BoulderHead said:
You are simply ducking out now because you are either unable to support what you have said and/or are unwilling to admit what you said didn’t make sense or should have been worded more clearly.
I am not unwilling to admit what I said should have been worded more clearly, but when I tried to reword it you said I was misdirecting your attention. I went to some trouble to explain what I meant by "how should I know", and what do I get from you? Not a "ah, now I understand it", but mindless criticism.
You talk too much and you say little of any substance. Put your money where your mouth is and show me you are capable of sustaining an intelligent conversation on a difficult philosophical topic. I will try and explain my position, you have to try and convince the readers of this forum that you can do better than pointing fingers at stuff you don't like.
I said everything you can think about can be given a name. You don't seem to disagree with that; in fact I can't even think why someone could possibly disagree with such an obvious fact. Your complaint is that it's often pointless to do so. I will adress that complaint now.
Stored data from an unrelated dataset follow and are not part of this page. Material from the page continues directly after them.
# Approximate values from a learned model for real and hypothetical materials (not first-principles results)

ML-r2SCAN+rVV10 predicts that Pb(111) on SrMoO4(001) (scheelite structure) (remark: this method failed a lab check) has a work of adhesion (capped at twice the metal surface energy) of 0.33 J/m^2.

Formula	Symmetry	System	Functional	Work function φ [eV]
HfZr2C	Cmmm	(130) surface	ML-r²SCAN	3.7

Properties predicted by machine learning for materials that may not exist (not calculations).

## Zn-Na-Ru compound Zn5NaRu6 [Immm]
ML-r2SCAN meta-GGA results
resistivity times mean free path along best axis: 8 ×10⁻¹⁶ Ω m²

## Sc3Zn2RuGe3 [Amm2]
ML-r2SCAN meta-GGA results
resistivity times mean free path along best axis: 19 ×10⁻¹⁶ Ω m²

## Sr-Mg-Hg compound SrMg3Hg2 [P3m1]
ML-r2SCAN meta-GGA results
resistivity times mean free path along best axis: 15 ×10⁻¹⁶ Ω m²

## Ti8Pu3N4 (titanium plutonium nitride) [C2/m]
ML-r2SCAN meta-GGA results
resistivity times mean free path along best axis: 25 ×10⁻¹⁶ Ω m²

## La3Gd3Ni6O13 (lanthanum gadolinium nickel oxide) [Immm]
ML-r2SCAN meta-GGA results
resistivity times mean free path along best axis: 35 ×10⁻¹⁶ Ω m²

## La-Mg-Ir compound La2MgIr8 [P4/mmm]
ML-r2SCAN meta-GGA results
resistivity times mean free path along best axis: 11 ×10⁻¹⁶ Ω m²

## Li-Ta-Ir compound LiTaIr6 [P4/mmm]
ML-r2SCAN meta-GGA results
resistivity times mean free path along best axis: 7 ×10⁻¹⁶ Ω m²

## Sc-Pd-Ag compound Sc2Pd2Ag [C2/c]
ML-r2SCAN meta-GGA results
resistivity times mean free path along best axis: 16 ×10⁻¹⁶ Ω m²

## AuCu3Nb3PtRh [P-6]
ML-r2SCAN meta-GGA results
resistivity times mean free path along best axis: 14 ×10⁻¹⁶ Ω m²

## Ti4WIr5 [P4/mmm]
ML-r2SCAN meta-GGA results
resistivity times mean free path along best axis: 7 ×10⁻¹⁶ Ω m²

## Y2Ni3PdSi4 (yttrium nickel palladium silicide) [R3m]
ML-r2SCAN meta-GGA results
resistivity times mean free path along best axis: 10 ×10⁻¹⁶ Ω m²

## Sc-Al-Ga compound Sc4Al2Ga5 [P2/m]
ML-r2SCAN meta-GGA results
resistivity times mean free path along best axis: 12 ×10⁻¹⁶ Ω m²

Formula  Symmetry  System  Theory  Remark  Result
P6422 TaSi2(0001)/Pna21 MgGeN2(010) contact  -  -  ML-r2SCAN+rVV10 with HSE06 band edges  this method failed a lab check  electron injection barrier 1.5 eV
LaBaGeO5  Aem2, #39  -  ML-r2SCAN+U and HSE06  -  high-frequency relative permittivity 3.4
C12H13BrO3  P21  -  ML-r²SCAN  -  static dielectric constant 3.8
amorphous V42Si31Y27 oxynitride with 7% N  -  -  ML-r²SCAN  a learned potential made the glass  formation energy E_f -2.9 eV/atom
Pm-3m TiRu(111)/Fm-3m NaF(100) interface  -  -  ML-r2SCAN+rVV10  this method failed a lab check  work per unit area to separate the interface into two free surfaces 0.8 J/m2
Ac2Ge2O7  P41212, #92  (101)-oriented surface, from the bulk band edges  ML-r²SCAN  -  ionization potential (IP) 6.3 eV
amorphous silicon tantalum yttrium oxynitride (Ta/(Si+Ta+Y) = 0.19, Y/(Si+Ta+Y) = 0.07, N/(N+O) = 0.33)  -  -  ML-r²SCAN  a learned potential made the glass  formation energy E_f -2.3 eV/atom
amorphous Sb73Al20Y7 oxynitride with 29% N  -  -  ML-HSE  a learned potential made the glass  estimated Eg including tail states 2.8 eV
GaP  F-43m  Cr on Ga's site  ML-HSE  further charges may be stable  E(-/0) - E_VBM 1.1 eV
Ba2Ca2SiP8  I-42d  -  ML-r²SCAN  -  enthalpy of formation -0.9 eV/atom
P42/mnm TiO2(110) on P63/mmc MoTe2(0001)  -  -  ML-r2SCAN+rVV10  this method failed a lab check  work per unit area to separate the interface into two free surfaces 0.3 J/m2
Sr2ZnGe2O7 melilite  -  germanium–zinc anti-site defect pair, charge: 0  ML-r²SCAN  -  defect formation energy E_form of a closely spaced antisite pair 1.4 eV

Machine-learning estimates for known or invented materials (not simulated directly).

ML-r²SCAN with HSE06's shift predicts that amorphous In0.09As0.14Te0.62Se0.15 (remark: a learned potential made the glass; this method failed a lab check) has a predicted Tauc gap of 0.7 eV.

ML-r²SCAN+rVV10 predicts that the Al3Sc(111)–Sr-terminated orthorhombic perovskite-type SrZrO3(101) interface (remark: this method failed a lab check) has a work of separation (WoS) of 1.1 J/m².

ML-r²SCAN+rVV10 gives monolayer WSSe (S side down) on NbSe2 an unrelaxed work of separation W_sep of 0.3 J/m².

ML-r²SCAN+rVV10 predicts that amorphous HfAlOxNy (Hf:Al = 89:11, O:N = 50:50) (remark: a learned potential made the glass) has an E_form of -2.6 eV/atom.

ML-r2SCAN predicts that CoNiAl2 (P4/mmm) has a B_0 of 177 GPa.

ML-r²SCAN+rVV10 with HSE06 band edges gives TaN(10-10) (P-62m)/tetragonal Sr3Ti2O7(001) (remark: this method failed a lab check) an E_c − E_F at the interface of 0.0 eV.

ML-r²SCAN+D4 predicts that the (311) surface of NiFeCr4S8 (F-43m) has a WF of 5.4 eV.

ML-r2SCAN predicts that CuZn2BS4(110) (Pmn2_1) has a valence band maximum below the vacuum level of 5.6 eV.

* In2SiGeSe3 in C2, at 300 K: ML-r²SCAN+rVV10 κ_lat 4.4 W m-1 K-1
* Hf4LaO24Sc3Ta4 in P4/n, tetragonal, T = 300 K: ML-r2SCAN κ_lat 2.09 W m-1 K-1
* Se4TeZr in P2/m, monoclinic, T = 300 K: ML-r²SCAN+rVV10 κ_lat 3.28 W m-1 K-1
* AgAsRb2 in Cmcm, orthorhombic, T = 300 K: ML-r²SCAN+rVV10 κ_lat 1.02 W m-1 K-1
* Ag2Se2SnTe2Zn in C2, monoclinic, T = 300 K: ML-r²SCAN+rVV10 κ_lat 0.68 W m-1 K-1
* K3CuH4 in I23, at 300 K: ML-r2SCAN κ_lat 1.29 W m-1 K-1
* Ce2MnNa4Se8Zn in P-1, triclinic, T = 300 K: ML-r²SCAN+rVV10 κ_lat 1.03 W m-1 K-1
* CsGaHfO4 in R3m, rhombohedral, T = 300 K: ML-r2SCAN κ_lat 3.11 W m-1 K-1
* Co2HgSnTe4 in I-42m, tetragonal, T = 300 K: ML-r2SCAN κ_lat 1.62 W m-1 K-1
* BrGaO6Se2 in Pnma, orthorhombic, T = 300 K: ML-r2SCAN κ_lat 2.14 W m-1 K-1
* Mg39O40Pb in Fmmm, orthorhombic, T = 300 K: ML-r2SCAN κ_lat 11.0 W m-1 K-1
* As2MnO8V in P2_1/m, monoclinic, T = 300 K: ML-r2SCAN κ_lat 4.7 W m-1 K-1
* Li6MgBr8 in Fm-3m, at 300 K: ML-r²SCAN+rVV10 κ_lat 1.28 W m-1 K-1
* Li2MnNa6O6 in P6_3cm, hexagonal, T = 300 K: ML-r²SCAN+U κ_lat 2.78 W m-1 K-1
* Na2Ca3Si3O10 in C2/c, at 300 K: ML-r2SCAN κ_lat 3.7 W m-1 K-1
* AuBiO3 in P2_1/c, monoclinic, T = 300 K: ML-r2SCAN κ_lat 2.23 W m-1 K-1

Financially speaking, everything you own, all your assets and personal belongings, can be converted into soya beans. If you own a car, your car is worth a certain amount of soya beans. Your clothes, your computer, your sunglasses, can be sold, and you can purchase soya beans with the proceeds. You don't object to that idea, right? You probably would say, "why in the world would anyone sell everything they own to buy soya beans". But I tried to tell you several times that the question is not relevant to what can be said once we agree on the convertibility between assets and soya beans - or between ideas and words.
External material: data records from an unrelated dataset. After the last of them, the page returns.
Estimates, from a fitted model

This thesis concerns HoMn3Fe3As9P, which has an ML-estimated highest optical phonon frequency of 422 cm⁻¹.

Li0.3La2Cu0.7O4's ML-estimated maximum zone-centre phonon frequency is 670 cm⁻¹.

We note that NbDyGe has an ML-estimated highest optical phonon frequency of 229 cm⁻¹.

Using P63/mmc Na0.75CoO0.5S1.5? Its ML-estimated highest optical phonon frequency is 62.3 meV.

The ML-estimated highest phonon frequency of Rh0.2175Ru0.6525NiSb [F-43m] equals 288 cm-1.

Ca(HSe)2 -> ML-estimated highest phonon frequency: 2249 cm⁻¹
Predictions of a model fitted to DFT for real and hypothetical materials:

Crystal; Symmetry; Method; Zero-point vibrational energy (ZPVE) [meV/atom]
Nb3Te2; I4/mmm, no. 139; ML-r2SCAN+rVV10; 28.0
BaRuSi4O10; P4/ncc, no. 130; ML-r2SCAN+U; 91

* GaInP2 (space group I-42d, tetragonal), phosphorus interstitial: ML-r²SCAN with HSE06 band edges (remark: further charges may be stable) (+1/0) charge transition level above the VBM 0.94 eV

Estimates, from a fitted model

compound | ML-estimated Debye temperature θ_D [K]
cubic Ba0.42Ni4Sb5.45Sn6.55 [Im-3, #204]: 270
Hf4Pd2O [Fd-3m]: 180
NaSi2As2: 290
Zn0.1As0.9: 250
CaPtSb: 240
tetragonal Cu2Ga2Nd [I4/mmm, #139]: 310
YTa6Ge6: 380
Cu10Sb7: 260
La5Ge3Si: 230
Nb1.67Mn1.33: 400
Ca2TiO4: 610
Ho3Ga6Fe2: 320
Nb2CuSe4: 240
Sc(Ge3Pd)4: 260
Si0.62Yb0.38: 340
DyNi0.9Ir0.1Sb: 300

Formula & Theory & Remark & Electron barrier [eV] \\
\hline
BaZnF4(010) (Cmc2_1) covered by Pt2Si(112) (I4/mmm) & ML-r2SCAN+rVV10 with HSE06 band edges & this method failed a lab check & 2.6 \\
YBO3(100) (Cmcm) covered by Cu(100) (Fm-3m) & ML-r2SCAN+rVV10 with HSE06 band edges & this method failed a lab check & 3.2 \\
C(100) (Fd-3m) covered by Ti5Se4(110) (I4/m), fit 2 & ML-r2SCAN+rVV10 with HSE06 band edges & this method failed a lab check & 4.2 \\
Fm-3m Cu(111) on P-3m1 PtS2(0001) & ML-r2SCAN+rVV10 with HSE06 band edges & this method failed a lab check & 0.5 \\
Im-3m Ta(100) on R-3c NaNO3(0001) & ML-r2SCAN+rVV10 with HSE06 band edges & this method failed a lab check & 1.2 \\
Fm-3m LuS(100) on Fm-3m ThO2(111) & ML-r2SCAN+rVV10 with HSE06 band edges & this method failed a lab check & 1.0 \\
Pm-3n Mo3Ga(110) on P63mc AlN(11-20), fit 3 & ML-r2SCAN+rVV10 with HSE06 band edges & this method failed a lab check & 2.7 \\
Pm-3m YMg(100) on P21/c ZrO2(11-1) & ML-r2SCAN+rVV10 with HSE06 band edges & this method failed a lab check & 0.7 \\
HfO2(101) (P4_2/nmc) covered by LuPd(100) (Pm-3m) & ML-r2SCAN+rVV10 with HSE06 band edges & this method failed a lab check & 1.4 \\
Cd2GeAs4(001) (Pnma) covered by Au(111) (Fm-3m) & ML-r2SCAN+rVV10 with HSE06 band edges & this method failed a lab check & 0.6 \\
In2O3(110) (Ia-3) covered by AcH2(111) (Fm-3m) & ML-r2SCAN+rVV10 with HSE06 band edges & this method failed a lab check & -0.5 \\
InP(110) (F-43m) covered by Cr3C2(001) (Pnma) & ML-r2SCAN+rVV10 with HSE06 band edges & this method failed a lab check & 0.2 \\
Fm-3m Ag(110) on F-43m AgBr(110) & ML-r2SCAN+rVV10 with HSE06 band edges & this method failed a lab check & 0.8 \\
Si2CN4(100) (Aea2) covered by MoSi2(101) (I4/mmm) & ML-r2SCAN+rVV10 with HSE06 band edges & this method failed a lab check & 3.1 \\
PbS(100) (Fm-3m) covered by TaC(100) (Fm-3m) & ML-r2SCAN+rVV10 with HSE06 band edges & this method failed a lab check & -0.5 \\
K2S(111) (Fm-3m) covered by YAg(111) (Pm-3m) & ML-r2SCAN+rVV10 with HSE06 band edges & this method failed a lab check & 0.0 \\
SrO(100) (Fm-3m) covered by Nb2Se(001) (C2/m) & ML-r2SCAN+rVV10 with HSE06 band edges & this method failed a lab check & 1.8 \\
AlN(0001)A (P6_3mc) covered by ScGe(010) (Cmcm), fit 2 & ML-r2SCAN+rVV10 with HSE06 band edges & this method failed a lab check & 2.5 \\
MoTe2(0001) (P6_3/mmc) covered by TiAl3(112) (I4/mmm) & ML-r2SCAN+rVV10 with HSE06 band edges & this method failed a lab check & 0.3 \\
P6/mmm YCu5(10-10) on P63mc CdSe(11-20), fit 4 & ML-r2SCAN+rVV10 with HSE06 band edges & this method failed a lab check & -0.2 \\
CaMg2Bi2(10-11) (P-3m1) covered by Al(100) (Fm-3m) & ML-r2SCAN+rVV10 with HSE06 band edges & this method failed a lab check & 0.8 \\
P63/mmc RhTe(10-10) on Cccm SrGa2Te4(010) & ML-r2SCAN+rVV10 with HSE06 band edges & this method failed a lab check & 0.6 \\
CuCrO2(1-102) (R-3m) covered by Co2AlSi2(01-11) (P-3m1) & ML-r2SCAN+rVV10 with HSE06 band edges & this method failed a lab check & 1.6 \\
BaTiO3(110) (P4mm) covered by Ni2Si(101) (Pnma) & ML-r2SCAN+rVV10 with HSE06 band edges & this method failed a lab check & 0.0 \\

The fact that everything you own amounts to a big pile of soya beans has an important consequence. Market imperfections aside, it means a big pile of soya beans can be converted into stuff that is far more useful to you than useless beans. If you are an investor, you can buy and sell soya beans, make a profit, turn that profit into stuff you need, without ever swallowing a soya bean, or even touching it. If an investor in commodities were to follow your line of thinking, he would never trade soya beans, for he has no use for them. It boggles my mind that you can't see the problem with your position.
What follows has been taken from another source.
1. monoclinic Ti₆NiPt₅ (#12): ML-r²SCAN elastic anisotropy (universal index) 0.7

ML-r²SCAN predicts that Sc5Co4Pt [P4/mmm] has a highest plasma frequency of 4.45 eV. ML-r2SCAN+rVV10 gives SnAs₃ [#63] an interband ε2 (0.75 eV) of 24.8. ML-HSE06 gives CoN₇H₁₈SeMnBr₂ [#12] an estimated least direct gap of 4.03 eV. ML-r²SCAN predicts that RbCIO₆ [#149] has a largest thickness coupling k2 of 0.06 %. ML-r2SCAN+rVV10 and r2SCAN predicts that Rb₂GeAs₂ [#127] has a mean longitudinal polar phonon of 17.2 meV. ML-r2SCAN+rVV10 gives AcHI₂ [#160] a hole mass (in the ab plane) of 1.90 m_e. ML-r²SCAN predicts that Ni₁₂Co₁₂Fe₃NbHf₄ [#146] has a sunlight absorbed by an opaque piece of 37.7 %. ML-r2SCAN+rVV10 predicts that Ag₃Zn₆O₂F₁₈ [#19] has a permittivity at 633 nm (ε1) of 3.0. ML-r²SCAN predicts that Ga₈Ba₃ [#71] has an interband ε2 (3 eV) of 15.4. ML-r²SCAN gives Ce4Rh12Ir [Im-3m] a wavelength (dip in reflectance) of 493 nm. ML-r2SCAN+U gives Cr₂Nb₅K₃O₁₄ [#166] a spin polarisation of current of -76 %. ML-r²SCAN predicts that ScSi9Bi2 [P4/mmm] has a width of hyperbolic range of 0.000 eV.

When it comes to language, it is extremely important to know that, if you can express any idea in words, then the truths you find as a result of manipulating words according to the valid rules of the language will also be true ideas. For instance, if it is true that A is greater than B, and it is true that B is greater than C, then it's also true that A is greater than C,
regardless of what A, B, and C refer to. But that is not the most relevant aspect.
The really meaningful point about ideas being exchangeable with words is something a lot of people ignore, for they do not understand it: a statement that violates the rules of language cannot possibly correspond to a true idea. In terms of soya trade, that is equivalent to the fact that a piece of paper giving ownership to a ton of soya can't possibly be worth more or less than an actual ton of soya.
A truckful of soya beans is worth exactly the same as a piece of paper giving ownership to a truckful of soya beans; anyone making claims to the contrary is lying, probably with the purpose of taking advantage from people who do not understand the market as well as they do. And so it is with ideas: the world is filled with people claiming that their linguistically invalid statements stand for valid ideas nonetheless. A little knowledge of the relationship between language and ideas clearly shows that to be impossible.
You may still find that irrelevant. But at least I gave you what you have been asking for. Let's see what you do with it.